I'm at my wits end here, everything seems to indicate what I'm doing should work, yet it's not.
I have Azure firewall logs feeding in through a storage account using the Microsoft Cloud Services app. These come in as standard JSON, which is being extracted fine by Splunk. There is a nested field in the JSON, "properties.msg", that has the actual firewall log message including source/destination information, IPs/ports, whether it was allowed/denied, and what firewall rule was referenced.
For reference, this thread discusses a nearly similar case/problem -https://community.splunk.com/t5/Splunk-Search/Azure-Firewall-Log-Field-Extraction-Help/m-p/411148
The added wrinkle I have is that I am trying to get the fields extracted to work with CIM data models, not just get the extractions as results from a search. This honestly seemed easy enough, but for some reason none of my field extractions are working.
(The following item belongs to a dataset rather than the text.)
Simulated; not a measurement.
{"material": "amorphous Hf₀.₈Si₀.₂O₂ on Si", "family": "amorphous insulators on silicon, germanium and other cubic channels", "design": {"channel": "Si", "host": "Hf", "guest": "Si", "share": 0.2, "nitrogen": 0}, "what": "one periodic stack of amorphous Hf₀.₈Si₀.₂O₂ and Si(001), with two interfaces", "formula": "Hf32O96Si96", "method": "A stack is periodic, with two abrupt interfaces on Si(001), and has no native oxide, interlayer, hydrogen or fixed charge. The insulator has just enough extra anions to take the electrons of the faces' cut bonds. The insulator was melted and quenched between the faces by the learned potential PET-MAD, with every mass set to 25 u, under restraints that keep the channel whole, its back bonds free of anions, the anions apart and the film unpolarised. Then r²SCAN relaxed it for up to about eight steps at one k-point, with the channel's inner planes held, and lined up the two sides by the potentials at their atoms. The insulator's edges are medians over 6 cells of the glass alone, which PET-MAD quenched and r²SCAN relaxed. They are from PBE0 with 1/ε∞ of exact exchange, in one snapshot of PET-MAD's zero-point and 300 K vibrations. The channel's edges are HSE06's at r²SCAN's lattice, with the valence edge raised as spin–orbit coupling raises r²SCAN's. The code is our DFT code, but for the channel's lattice and spin–orbit shift and the glass's ε∞, which are VASP's.", "check_against_measurements": {"summary": "This method failed its check, against internal photoemission from one group on 12 channels and photoemission from seven groups on silicon. Between channels, a change in the insulator's conduction edge over the channel's valence edge was 0.68 eV off (root mean square), where 0.5 was allowed and predicting no change gives 0.70. A change of insulator was 0.69 eV off for electrons, against 0.64, and 0.87 for holes, against 0.92. Without silica, both were about twice as far off as predicting no change. Against internal photoemission, the conduction edges of insulators other than silica lay 0.5 eV too low on silicon, on average, and 0.5 eV too high on germanium. Barriers for holes were 0.7 eV too high on average, and Al₂O₃'s and HfO₂'s on silicon 0.9 to 2.3 eV too high. Nine of the alloy channels weren't compared, SiGe among them. The channel's gap, which the barrier for electrons subtracts, is unchecked, as are the density, the permittivity and the bonds.", "properties": {}}, "caveats": ["The potential feels no long-range field, and it sets where the ions near the interface end up, and so the interface's dipole. Melting eight pairs again in r²SCAN moved their mean barriers by up to 0.7 eV, and the standard errors leave that out.", "A stack has a gap if r²SCAN gives it over 0.3 eV at its one k-point. The others are averaged in, and the mean is unsound if they are the majority.", "By our own rule, a cell is partly crystallised if its cations' strongest Bragg peak is over half a perfect crystal's. Glassy ones have 0.15 to 0.4 of it, and some lie between.", "The hybrid's gaps of these glasses can miss those of real films by about 2 eV either way. Silica's is 9.9 eV against a measured 8.9 (Afanas'ev and Stesmans, 2000)."], "against_photoemission": "This very pair wasn't compared. In the check's Hf₀.₇Si₀.₃O₂ on Si, the insulator's conduction edge over the channel's valence edge is 0.37 eV below the median of 2 series of measurements (whose values span 0.5 eV), and the barrier for holes is 1.20 eV above the median of 2 series of measurements (whose values span 0.6 eV). In the check's Hf₀.₉Si₀.₁O₂ on Si, the insulator's conduction edge over the channel's valence edge is 0.25 eV below one group's measured value, and the barrier for holes is 0.63 eV above one group's measured value. This design may miss by another amount.", "this_stack": {"electron_barrier_ev": 2.081, "hole_barrier_ev": 3.401, "r2scan_gap_at_one_k_point_ev": 0.626}, "mean_of_all_stacks": {"electron_barrier_ev": 1.78, "hole_barrier_ev": 3.702, "percent_with_a_gap": 90.0}, "partly_crystallised": false, "strongest_bragg_peak_of_the_cations": 0.23, "mean_atom_of_the_channel_faces": {"bonds_to_insulator_anions": 1.938, "bonds_to_insulator_cations": 0.0, "bonds_along_the_face": 0.0, "share_with_under_four_bonds": 0.062}, "largest_force_left_ev_angstrom": 0.295, "quench_ps": 13.8, "structure_from_learned_potential": {"lattice_angstrom": [[10.88, 0.0, 0.0], [0.0, 10.88, 0.0], [0.0, 0.0, 31.181]], "sites_fractional": [["Si", 0.0349, 0.0102, 0.4364], ["Si", 0.2369, 0.2266, 0.4371], ["Si", 0.0153, 0.5274, 0.4353], ["Si", 0.231, 0.7217, 0.432], ["Si", 0.51, 0.0282, 0.4398], ["Si", 0.7241, 0.2153, 0.4228], ["Si", 0.5347, 0.512, 0.4454], ["Si", 0.7261, 0.7375, 0.4371], ["Si", 0.1259, 0.376, 0.3961], ["Si", 0.376, 0.1269, 0.3915], ["Si", 0.1311, 0.8705, 0.3899], ["Si", 0.3808, 0.6085, 0.3964], ["Si", 0.6263, 0.3807, 0.3932], ["Si", 0.885, 0.1117, 0.3929], ["Si", 0.6135, 0.8773, 0.3958], ["Si", 0.8736, 0.6344, 0.393], ["Si", 0.001, 0.2519, 0.3505], ["Si", 0.2537, 0.0003, 0.348], ["Si", 0.9985, 0.7523, 0.348], ["Si", 0.2512, 0.4948, 0.3503], ["Si", 0.5003, 0.2527, 0.349], ["Si", 0.7454, 0.9946, 0.3503], ["Si", 0.4956, 0.7468, 0.3511], ["Si", 0.754, 0.5034, 0.3494], ["Si", 0.125, 0.125, 0.3053], ["Si", 0.375, 0.375, 0.3053], ["Si", 0.125, 0.625, 0.3053], ["Si", 0.375, 0.875, 0.3053], ["Si", 0.625, 0.125, 0.3053], ["Si", 0.875, 0.375, 0.3053], ["Si", 0.625, 0.625, 0.3053], ["Si", 0.875, 0.875, 0.3053], ["Si", 0.0, 0.0, 0.2617], ["Si", 0.25, 0.25, 0.2617], ["Si", 0.0, 0.5, 0.2617], ["Si", 0.25, 0.75, 0.2617], ["Si", 0.5, 0.0, 0.2617], ["Si", 0.75, 0.25, 0.2617], ["Si", 0.5, 0.5, 0.2617], ["Si", 0.75, 0.75, 0.2617], ["Si", 0.125, 0.375, 0.2181], ["Si", 0.375, 0.125, 0.2181], ["Si", 0.125, 0.875, 0.2181], ["Si", 0.375, 0.625, 0.2181], ["Si", 0.625, 0.375, 0.2181], ["Si", 0.875, 0.125, 0.2181], ["Si", 0.625, 0.875, 0.2181], ["Si", 0.875, 0.625, 0.2181], ["Si", 0.0, 0.25, 0.1745], ["Si", 0.25, 0.0, 0.1745], ["Si", 0.0, 0.75, 0.1745], ["Si", 0.25, 0.5, 0.1745], ["Si", 0.5, 0.25, 0.1745], ["Si", 0.75, 0.0, 0.1745], ["Si", 0.5, 0.75, 0.1745], ["Si", 0.75, 0.5, 0.1745], ["Si", 0.125, 0.125, 0.1308], ["Si", 0.375, 0.375, 0.1308], ["Si", 0.125, 0.625, 0.1308], ["Si", 0.375, 0.875, 0.1308], ["Si", 0.625, 0.125, 0.1308], ["Si", 0.875, 0.375, 0.1308], ["Si", 0.625, 0.625, 0.1308], ["Si", 0.875, 0.875, 0.1308], ["Si", 0.9975, 0.0, 0.0865], ["Si", 0.2489, 0.2528, 0.0862], ["Si", 0.0024, 0.4937, 0.0854], ["Si", 0.2533, 0.7515, 0.085], ["Si", 0.5022, 0.9924, 0.0867], ["Si", 0.7547, 0.2497, 0.087], ["Si", 0.4937, 0.5046, 0.0865], ["Si", 0.7528, 0.7489, 0.0863], ["Si", 0.127, 0.3722, 0.0376], ["Si", 0.3729, 0.1193, 0.0461], ["Si", 0.1194, 0.8731, 0.0427], ["Si", 0.381, 0.6329, 0.0375], ["Si", 0.6216, 0.3748, 0.0475], ["Si", 0.8797, 0.1273, 0.0408], ["Si", 0.6304, 0.8715, 0.0405], ["Si", 0.8736, 0.6174, 0.0431], ["Si", 0.0203, 0.2253, 0.9916], ["Si", 0.2277, 0.0195, 0.0019], ["Si", 0.0156, 0.7232, 0.9997], ["Si", 0.2322, 0.5262, 0.9963], ["Si", 0.5236, 0.2224, 0.0069], ["Si", 0.7336, 0.021, 0.9988], ["Si", 0.5391, 0.7295, 0.9906], ["Si", 0.7276, 0.5067, 0.0015], ["O", 0.7322, 0.0489, 0.5354], 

"species'_gain_of_bader_electrons_with_the_hole": 0.93, "range_of_the_like_atoms'_initial-state_shifts_from_this_one_eV": [0.0, 0.07], "correction_for_the_hole's_images_already_included_eV": -0.01}}, {"line": "Al 2p3/2", "atom": "Al9", "which_is": "surface Al bonded to 6 Ru and 3 Al, and to 2 C and Cr of the species", "atoms_like_it_with_itself": 1, "bond_lengths_ang": {"Ru": [2.48, 2.5, 2.53, 2.55, 2.63, 2.65], "Al": [2.9, 2.91, 2.91], "species C": [2.21, 2.36], "species Cr": [2.66]}, "height_over_the_clean_face's_outermost_heavy_atom_ang": -0.1, "binding_energy_eV": {"r²SCAN": 72.29, "RPBE": 72.35, "PBEsol": 72.31}, "shifts": [{"from": "the substrate's own line", "eV": {"r²SCAN": 0.68, "RPBE": 0.64, "PBEsol": 0.64}, "initial-state_part_in_r²SCAN_eV": 0.69, "final-state_part_in_r²SCAN_eV": -0.01}], "in_r²SCAN": {"bader_charge_without_and_with_the_hole_e": [2.04, 0.73], "correction_for_the_hole's_images_already_included_eV": 0.0}}, {"line": "Ru 3d5/2", "atom": "Ru10", "which_is": "surface Ru bonded to 6 Al and 4 Ru, and to 2 C of the species", "atoms_like_it_with_itself": 2, "bond_lengths_ang": {"Al": [2.58, 2.6, 2.63, 2.66, 2.72, 2.74], "Ru": [2.93, 2.95, 3.11, 3.12], "species C": [2.1, 2.21]}, "height_over_the_clean_face's_outermost_heavy_atom_ang": 0.2, "binding_energy_eV": {"r²SCAN": 279.17, "RPBE": 279.19, "PBEsol": 279.16}, "shifts": [{"from": "the substrate's own line", "eV": {"r²SCAN": 0.5, "RPBE": 0.48, "PBEsol": 0.48}, "initial-state_part_in_r²SCAN_eV": 0.51, "final-state_part_in_r²SCAN_eV": -0.01}], "in_r²SCAN": {"bader_charge_without_and_with_the_hole_e": [-1.11, -1.08], "range_of_the_like_atoms'_initial-state_shifts_from_this_one_eV": [0.0, 0.27], "correction_for_the_hole's_images_already_included_eV": 0.0}}, {"line": "Ru 3d5/2", "atom": "Ru11", "which_is": "surface Ru bonded to 6 Al and 4 Ru, and to O and C of the species", "atoms_like_it_with_itself":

Here are some facts/things I have tried
I honestly don't get how I can see the regex working in the Field Extractor, hit 'Save', see it saved in the configurations, but not extract fields.
EDIT:
Sample _raw log (more in updated link posted above)
{ "category": "AzureFirewallApplicationRule", "time": "2021-05-04T15:41:59.8967610Z", "resourceId": "/SUBSCRIPTIONS/REDACTED/RESOURCEGROUPS/REDACTED/PROVIDERS/MICROSOFT.NETWORK/AZUREFIREWALLS/SOMEFW", "operationName": "AzureFirewallApplicationRuleLog", "properties": {"msg":"HTTPS request from 192.168.0.1:8888 to subdomain.x99.blob.storage.azure.net:443. Action: Allow. Rule Collection: AllowOutbound. Rule: AllowOutbound-AA-AA-A"}}
{ "category": "AzureFirewallApplicationRule", "time": "2021-05-04T15:41:58.6369780Z", "resourceId": "/SUBSCRIPTIONS/REDACTED/RESOURCEGROUPS/REDACTED/PROVIDERS/MICROSOFT.NETWORK/AZUREFIREWALLS/SOMEFW", "operationName": "AzureFirewallApplicationRuleLog", "properties": {"msg":"HTTPS request from 192.168.0.1:8888 to subdomain.x99.blob.storage.azure.net:443. Action: Allow. Rule Collection: AllowOutbound. Rule: AllowOutbound-AA-AA-A"}}
{ "category": "AzureFirewallNetworkRule", "time": "2021-05-07T15:05:59.8277330Z", "resourceId": "/SUBSCRIPTIONS/REDACTED/RESOURCEGROUPS/REDACTED/PROVIDERS/MICROSOFT.NETWORK/AZUREFIREWALLS/SOMEFW", "operationName": "AzureFirewallNetworkRuleLog", "properties": {"msg":"TCP request from 192.168.0.1:8888 to 8.8.8.8:8888. Action: Deny. "}}
Regex
\"(?<protocol>\w+)\s[rR]equest\D+(?<src>[^\:]+)\:(?<src_port>\d+) to (?<dest>[^\:]+)\:((?<dest_port>\d+))?\.\sAction\: (?<action>\w+)\.(?: Rule Collection\: (?<cat>\w+)\. Rule\: (?<rule>[^\"]+))?
Hi,
Is it possible you to provide some sample data (Please redact any sensitive data) and also provide regex which you are using.
I've added some samples and my regex to the original post, and updated the link to point to https://community.splunk.com/t5/Splunk-Search/Azure-Firewall-Log-Field-Extraction-Help/m-p/411148 which also has some additional examples if needed.
For me it is working with Field Extraction and Field transformation. Main things you need to keep in mind that your sourcetype must have KV_MODE = json otherwise below configuration will not work.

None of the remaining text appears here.